Let me try again, since my sentences keep running away from me. Capitalism teaches us to be grateful for tiny scraps, as billionaires perpetuate a system that forces us to come to them, one way or another, to be fed. Those folks want us to be grateful to them, to feel they’re generous when it really matters…because this is a dangerous time for them. The truth of their role in our society is becoming increasingly and more-widely obvious…but more on that tomorrow, when I talk about clarity.
Faithful Gratitude
There’s a more faithful gratitude we can experience, though. And I’m sure you’ve felt this.

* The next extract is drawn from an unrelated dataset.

Read every value below as a machine-learned estimate of what the stated method would give, not as a calculation or measurement. Some random noise has been added.

For SiGe containing one Ni atom in place of a host Si atom and Be occupying one Ge site as nearest neighbours (remark: all defects neutral), ML-estimated HSE06 gives the defect-pair binding energy as about 0.3 eV.
Question: For the vanadium interstitial held at a monovacancy with one P substituted in its first shell in Si (Fd-3m), what is the capture energy (drop in energy on adding one neutral interstitial to the neutral cluster) in ML-estimated HSE06? Answer: 3.00 eV.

We can be grateful to the people who make things work, even as they’re systematically devalued and endangered. We can be grateful to the people who, even now, are working to reach and take care of folks who struggle to find food, struggle to find a home or stay in one, struggle to find rest. And we can be grateful to the activists and organizers who are working for a world in which the disruption of corporate operations wouldn’t send our entire world into an apocalyptic terror…when it’s actually the operations of those corporations that should have us worrying about the collapse of our society.

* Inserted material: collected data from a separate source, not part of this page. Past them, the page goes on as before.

These calculated values have been blurred a little, so none is exact.

Next is GaSe(0001) [P6_3/mmc] deposited on tetragonal AlInP2(112) [zincblende (110)], where approximate r2SCAN+rVV10 with HSE06 band edges puts the valence-band edge of GaSe above that of AlInP2 at about 0.54 eV.
For the valence-band edge of FeAs2 above that of ZnO for orthorhombic FeAs2(010) deposited on hexagonal ZnO(11-20), the approximate r2SCAN+rVV10 with HSE06 band edges value is about 1.8 eV.
Note on monoclinic MgWO4(010) deposited on orthorhombic Ge2ON2(010): valence-band edge of MgWO4 above that of Ge2ON2 with approximate r2SCAN+rVV10 with HSE06 band edges is about -2.01 eV.
Estimated valence-band edge of InGaO3 above that of Na2S for P63/mmc InGaO3(10-12) on Fm-3m Na2S(110) (approximate r2SCAN+rVV10 with HSE06 band edges): -1.69 eV.
In approximate r2SCAN+rVV10 with HSE06 band edges, the valence-band edge of ThO2 above that of OsSb2 associated with cubic ThO2(110) deposited on orthorhombic OsSb2(110) is about -2.58 eV.
Going by approximate r2SCAN+rVV10 with HSE06 band edges, the valence-band edge of AlN above that of CaMgC2O6 for hexagonal AlN(10-10) deposited on rhombohedral CaMgC2O6(10-14) should be 1.71 eV.
We consider tetragonal MgGeAs2(110) deposited on cubic La2O3(110), for which the approximate r2SCAN+rVV10 with HSE06 band edges valence-band edge of MgGeAs2 above that of La2O3 is 2.55 eV.
The approximate r2SCAN+rVV10 with HSE06 band edges result for the valence-band edge of Ca2Si above that of Gd3NbO7 of orthorhombic Ca2Si(011) deposited on orthorhombic Gd3NbO7(100) (remark: 4f levels left out) is 2.96 eV.
If approximate r2SCAN+rVV10 with HSE06 band edges is used for Fm-3m Mg2Ge(110) on R-3c InF3(01-12), the resulting valence-band edge of Mg2Ge above that of InF3 is about 5.99 eV.
In the approximate r2SCAN+rVV10 with HSE06 band edges description of cubic YNiBi(110) deposited on cubic ThO2(110), the valence-band edge of YNiBi above that of ThO2 is about 5.31 eV.
When R3m Sb2TeSe2(0001) on P-3m1 Mg3Sb2(10-11) is treated with approximate r2SCAN+rVV10 with HSE06 band edges, the valence-band edge of Sb2TeSe2 above that of Mg3Sb2 is about -1.3 eV.
Our approximate r2SCAN+rVV10 with HSE06 band edges estimate of the valence-band edge of LaLuO3 above that of PbS for orthorhombic LaLuO3(001) deposited on cubic PbS(110) is about -2.39 eV.
Evaluating the valence-band edge of HfS2 above that of SnSb2Te4 for trigonal HfS2(0001) deposited on rhombohedral SnSb2Te4(0001) with approximate r2SCAN+rVV10 with HSE06 band edges gives -1.82 eV.
Within approximate r2SCAN+rVV10 with HSE06 band edges, the valence-band edge of Ca2ZnN2 above that of BiO2 for tetragonal Ca2ZnN2(110) deposited on monoclinic BiO2(001) comes to about 2.35 eV.
The approximate r2SCAN+rVV10 with HSE06 band edges result for the valence-band edge of SiO2 above that of Li2CN2 of P41212 SiO2(100) on I4/mmm Li2CN2(101) is -3.04 eV.
The valence-band edge of HgCdTe2 above that of Ga2AsP for P-4m2 HgCdTe2(100) [zincblende (110)] on P-4m2 Ga2AsP(100) [zincblende (110)], according to approximate r2SCAN+rVV10 with HSE06 band edges, is -0.2 eV.
The approximate r2SCAN+rVV10 with HSE06 band edges prediction for the valence-band edge of BaAu2O4 above that of ZnS of I41/a BaAu2O4(112) on F-43m ZnS(110) is about -0.9 eV.
[approximate r2SCAN+rVV10 with HSE06 band edges] The valence-band edge of Sr2Ta2O7 above that of ZnSe for orthorhombic Sr2Ta2O7(010) deposited on cubic ZnSe(110) is -2.9 eV.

That faithful Sabbath gratitude, like Sabbath rest, is something that can be carried beyond the time of rest. It can shape our actions going forward, lead us to support those to whom we are grateful, lead us to take part in seeking a world where our gratitude isn’t tainted by our awareness that the folks to whom we’re grateful—nurses, grocery store workers, farmworkers—are being devalued and exploited.
Tomorrow, I’ll talk about the third gift of Sabbath: clarity. In the meantime, I hope you can experience gratitude, and deeply consider where it might lead you, and the rest of our society.
Questions for consideration/discussion
To whom do you feel grateful?
Whose work, for which you should be grateful, has slipped past your notice?
Whose work in building a better community should your gratitude call you to join in?